Aim of the task
Reproduce the entries shown below only from the line with "Simulated; not a measurement." down to the line with "calculation that gave", keeping both end lines and copying each one exactly.

*** Task material Section Begins ***

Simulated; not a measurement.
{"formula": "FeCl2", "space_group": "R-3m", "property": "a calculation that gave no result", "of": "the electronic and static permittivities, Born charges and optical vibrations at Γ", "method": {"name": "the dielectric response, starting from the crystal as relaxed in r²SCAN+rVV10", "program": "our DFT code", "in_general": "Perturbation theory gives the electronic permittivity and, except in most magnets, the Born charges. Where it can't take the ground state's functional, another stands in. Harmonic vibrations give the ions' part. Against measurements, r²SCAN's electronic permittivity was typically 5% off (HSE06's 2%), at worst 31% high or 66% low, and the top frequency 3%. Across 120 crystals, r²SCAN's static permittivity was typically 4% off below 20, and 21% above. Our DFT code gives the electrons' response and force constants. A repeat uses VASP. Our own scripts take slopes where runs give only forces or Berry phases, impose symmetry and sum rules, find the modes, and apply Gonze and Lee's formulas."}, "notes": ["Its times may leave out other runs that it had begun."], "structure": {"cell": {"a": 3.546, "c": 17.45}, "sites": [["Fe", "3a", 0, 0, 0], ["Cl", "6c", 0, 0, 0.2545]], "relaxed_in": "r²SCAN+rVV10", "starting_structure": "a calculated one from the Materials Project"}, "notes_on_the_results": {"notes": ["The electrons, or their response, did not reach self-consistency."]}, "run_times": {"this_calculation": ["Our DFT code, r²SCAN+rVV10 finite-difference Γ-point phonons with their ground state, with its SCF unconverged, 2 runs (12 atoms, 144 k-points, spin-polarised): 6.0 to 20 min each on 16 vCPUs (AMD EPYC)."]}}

*** Task material Section Ends ***
*** Task material Section Begins ***

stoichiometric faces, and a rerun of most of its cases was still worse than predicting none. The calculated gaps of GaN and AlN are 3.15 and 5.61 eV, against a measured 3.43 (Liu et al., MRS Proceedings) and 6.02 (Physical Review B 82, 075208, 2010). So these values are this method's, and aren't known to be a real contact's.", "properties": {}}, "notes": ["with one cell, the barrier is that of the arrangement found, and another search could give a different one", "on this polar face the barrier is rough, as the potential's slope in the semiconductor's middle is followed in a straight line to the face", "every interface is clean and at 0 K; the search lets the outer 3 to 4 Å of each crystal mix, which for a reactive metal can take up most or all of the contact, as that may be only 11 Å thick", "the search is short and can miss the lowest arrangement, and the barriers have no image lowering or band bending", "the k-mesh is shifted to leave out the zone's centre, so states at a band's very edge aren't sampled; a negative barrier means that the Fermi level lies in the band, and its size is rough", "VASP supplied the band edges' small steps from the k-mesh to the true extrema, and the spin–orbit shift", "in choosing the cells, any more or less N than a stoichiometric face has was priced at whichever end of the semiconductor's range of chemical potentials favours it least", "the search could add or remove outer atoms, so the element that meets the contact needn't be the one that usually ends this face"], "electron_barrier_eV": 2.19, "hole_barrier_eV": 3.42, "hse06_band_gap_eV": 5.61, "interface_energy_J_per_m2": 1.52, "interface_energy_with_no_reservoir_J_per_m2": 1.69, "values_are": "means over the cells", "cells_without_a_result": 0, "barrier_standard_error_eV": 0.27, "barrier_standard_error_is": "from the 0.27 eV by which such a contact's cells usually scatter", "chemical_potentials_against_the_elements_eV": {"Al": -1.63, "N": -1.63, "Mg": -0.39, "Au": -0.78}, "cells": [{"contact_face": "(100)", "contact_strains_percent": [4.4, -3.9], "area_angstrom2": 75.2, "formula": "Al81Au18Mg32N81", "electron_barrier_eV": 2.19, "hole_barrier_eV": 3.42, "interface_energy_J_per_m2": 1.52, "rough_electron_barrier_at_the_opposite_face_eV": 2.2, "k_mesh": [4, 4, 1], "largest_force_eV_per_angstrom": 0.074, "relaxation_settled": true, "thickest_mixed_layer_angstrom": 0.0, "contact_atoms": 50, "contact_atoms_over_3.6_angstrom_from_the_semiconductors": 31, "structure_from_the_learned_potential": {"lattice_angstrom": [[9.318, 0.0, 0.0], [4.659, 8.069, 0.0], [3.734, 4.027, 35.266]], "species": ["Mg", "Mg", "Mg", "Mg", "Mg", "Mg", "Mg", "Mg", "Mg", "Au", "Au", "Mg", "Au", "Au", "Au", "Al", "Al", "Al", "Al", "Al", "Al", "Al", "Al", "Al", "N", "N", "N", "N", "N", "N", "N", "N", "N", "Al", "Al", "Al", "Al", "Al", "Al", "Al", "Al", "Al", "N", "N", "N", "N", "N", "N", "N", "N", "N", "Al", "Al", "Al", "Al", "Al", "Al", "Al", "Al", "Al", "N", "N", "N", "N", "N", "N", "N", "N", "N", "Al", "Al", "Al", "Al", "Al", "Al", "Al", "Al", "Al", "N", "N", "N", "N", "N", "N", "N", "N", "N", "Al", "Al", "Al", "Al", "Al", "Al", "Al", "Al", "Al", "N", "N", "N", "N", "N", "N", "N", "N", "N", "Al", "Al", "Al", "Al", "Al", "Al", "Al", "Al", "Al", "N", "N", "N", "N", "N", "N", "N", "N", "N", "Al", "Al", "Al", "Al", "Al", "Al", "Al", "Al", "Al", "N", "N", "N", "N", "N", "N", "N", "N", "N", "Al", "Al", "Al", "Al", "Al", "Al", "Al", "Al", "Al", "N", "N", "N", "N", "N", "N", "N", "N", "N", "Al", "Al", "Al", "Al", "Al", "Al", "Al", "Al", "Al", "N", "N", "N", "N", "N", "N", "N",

*** Task material Section Ends ***

Solution to the exercise
Simulated; not a measurement.
{"formula": "FeCl2", "space_group": "R-3m", "property": "a calculation that gave no result", "of": "the electronic and static permittivities, Born charges and optical vibrations at Γ", "method": {"name": "the dielectric response, starting from the crystal as relaxed in r²SCAN+rVV10", "program": "our DFT code", "in_general": "Perturbation theory gives the electronic permittivity and, except in most magnets, the Born charges. Where it can't take the ground state's functional, another stands in. Harmonic vibrations give the ions' part. Against measurements, r²SCAN's electronic permittivity was typically 5% off (HSE06's 2%), at worst 31% high or 66% low, and the top frequency 3%. Across 120 crystals, r²SCAN's static permittivity was typically 4% off below 20, and 21% above. Our DFT code gives the electrons' response and force constants. A repeat uses VASP. Our own scripts take slopes where runs give only forces or Berry phases, impose symmetry and sum rules, find the modes, and apply Gonze and Lee's formulas."}, "notes": ["Its times may leave out other runs that it had begun."], "structure": {"cell": {"a": 3.546, "c": 17.45}, "sites": [["Fe", "3a", 0, 0, 0], ["Cl", "6c", 0, 0, 0.2545]], "relaxed_in": "r²SCAN+rVV10", "starting_structure": "a calculated one from the Materials Project"}, "notes_on_the_results": {"notes": ["The electrons, or their response, did not reach self-consistency."]}, "run_times": {"this_calculation": ["Our DFT code, r²SCAN+rVV10 finite-difference Γ-point phonons with their ground state, with its SCF unconverged, 2 runs (12 atoms, 144 k-points, spin-polarised): 6.0 to 20 min each on 16 vCPUs (AMD EPYC)."]}}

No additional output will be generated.